■ Problem to solve
Among the lines of data below, reproduce only those from the one with "At the HSE06" through the one with "According to r²SCAN+rVV10, rhombohedral", exactly as they stand, both ends included.

■ Supplied entries
—————
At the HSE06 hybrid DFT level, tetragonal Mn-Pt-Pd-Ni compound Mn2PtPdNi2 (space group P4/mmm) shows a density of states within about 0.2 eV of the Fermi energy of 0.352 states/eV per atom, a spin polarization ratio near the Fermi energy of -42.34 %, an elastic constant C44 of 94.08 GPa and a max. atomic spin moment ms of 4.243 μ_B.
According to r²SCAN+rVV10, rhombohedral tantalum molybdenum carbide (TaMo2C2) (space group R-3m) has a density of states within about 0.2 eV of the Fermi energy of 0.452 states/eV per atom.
—————
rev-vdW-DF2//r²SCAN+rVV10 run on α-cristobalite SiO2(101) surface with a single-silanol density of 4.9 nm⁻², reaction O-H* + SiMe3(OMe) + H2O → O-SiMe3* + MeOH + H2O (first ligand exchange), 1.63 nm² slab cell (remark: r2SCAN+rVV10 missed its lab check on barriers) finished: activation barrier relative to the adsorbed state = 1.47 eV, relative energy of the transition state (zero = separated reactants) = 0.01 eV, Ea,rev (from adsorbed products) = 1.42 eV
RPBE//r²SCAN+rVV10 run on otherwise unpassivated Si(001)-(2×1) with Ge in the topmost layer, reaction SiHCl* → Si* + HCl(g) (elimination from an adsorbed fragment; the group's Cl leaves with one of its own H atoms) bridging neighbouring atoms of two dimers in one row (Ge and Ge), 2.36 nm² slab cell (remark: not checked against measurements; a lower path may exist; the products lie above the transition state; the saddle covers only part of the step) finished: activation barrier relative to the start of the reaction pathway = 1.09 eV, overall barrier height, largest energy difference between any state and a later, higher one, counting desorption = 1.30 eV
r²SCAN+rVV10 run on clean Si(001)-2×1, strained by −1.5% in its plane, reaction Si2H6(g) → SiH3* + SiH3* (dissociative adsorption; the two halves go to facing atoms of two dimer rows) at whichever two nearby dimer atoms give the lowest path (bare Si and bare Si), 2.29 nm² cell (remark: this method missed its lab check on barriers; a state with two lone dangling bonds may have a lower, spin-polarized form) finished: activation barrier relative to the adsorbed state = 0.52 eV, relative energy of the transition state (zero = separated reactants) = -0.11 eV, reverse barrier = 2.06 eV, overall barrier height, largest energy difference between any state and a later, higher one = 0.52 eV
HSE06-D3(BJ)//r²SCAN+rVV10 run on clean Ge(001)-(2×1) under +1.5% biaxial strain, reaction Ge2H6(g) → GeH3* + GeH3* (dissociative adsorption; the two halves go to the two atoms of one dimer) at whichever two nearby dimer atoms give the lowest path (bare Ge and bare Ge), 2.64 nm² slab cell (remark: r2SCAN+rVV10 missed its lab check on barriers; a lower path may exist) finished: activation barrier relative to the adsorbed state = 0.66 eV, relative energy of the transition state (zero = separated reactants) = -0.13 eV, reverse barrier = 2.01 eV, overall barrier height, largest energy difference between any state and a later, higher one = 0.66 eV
—————
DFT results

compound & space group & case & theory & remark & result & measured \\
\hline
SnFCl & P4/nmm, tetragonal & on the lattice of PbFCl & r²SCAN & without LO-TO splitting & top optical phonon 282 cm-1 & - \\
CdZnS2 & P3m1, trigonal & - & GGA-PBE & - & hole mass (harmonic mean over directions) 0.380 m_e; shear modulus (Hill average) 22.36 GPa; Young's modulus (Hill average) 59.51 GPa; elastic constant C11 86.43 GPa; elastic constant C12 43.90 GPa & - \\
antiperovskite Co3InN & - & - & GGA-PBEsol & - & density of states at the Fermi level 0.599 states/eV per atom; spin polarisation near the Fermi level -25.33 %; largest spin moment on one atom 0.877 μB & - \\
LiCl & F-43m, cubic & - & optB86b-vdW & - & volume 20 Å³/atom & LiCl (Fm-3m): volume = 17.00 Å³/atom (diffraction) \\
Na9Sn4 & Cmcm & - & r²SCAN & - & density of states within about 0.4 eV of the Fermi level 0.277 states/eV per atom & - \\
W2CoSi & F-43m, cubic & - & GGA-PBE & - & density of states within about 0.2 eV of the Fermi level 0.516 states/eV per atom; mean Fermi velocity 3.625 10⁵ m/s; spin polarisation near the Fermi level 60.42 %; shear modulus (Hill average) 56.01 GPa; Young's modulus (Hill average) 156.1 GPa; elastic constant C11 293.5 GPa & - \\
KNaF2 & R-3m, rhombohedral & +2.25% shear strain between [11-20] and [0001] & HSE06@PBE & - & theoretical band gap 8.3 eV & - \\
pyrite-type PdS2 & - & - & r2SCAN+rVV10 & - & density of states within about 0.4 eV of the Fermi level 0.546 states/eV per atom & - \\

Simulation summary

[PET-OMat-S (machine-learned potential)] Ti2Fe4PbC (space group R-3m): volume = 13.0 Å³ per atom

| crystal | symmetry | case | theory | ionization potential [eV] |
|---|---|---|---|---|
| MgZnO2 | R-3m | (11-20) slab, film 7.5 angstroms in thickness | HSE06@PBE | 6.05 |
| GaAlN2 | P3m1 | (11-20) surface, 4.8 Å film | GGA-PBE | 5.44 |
—————
■ Finished exercise
At the HSE06 hybrid DFT level, tetragonal Mn-Pt-Pd-Ni compound Mn2PtPdNi2 (space group P4/mmm) shows a density of states within about 0.2 eV of the Fermi energy of 0.352 states/eV per atom, a spin polarization ratio near the Fermi energy of -42.34 %, an elastic constant C44 of 94.08 GPa and a max. atomic spin moment ms of 4.243 μ_B.
According to r²SCAN+rVV10, rhombohedral tantalum molybdenum carbide (TaMo2C2) (space group R-3m) has a density of states within about 0.2 eV of the Fermi energy of 0.452 states/eV per atom.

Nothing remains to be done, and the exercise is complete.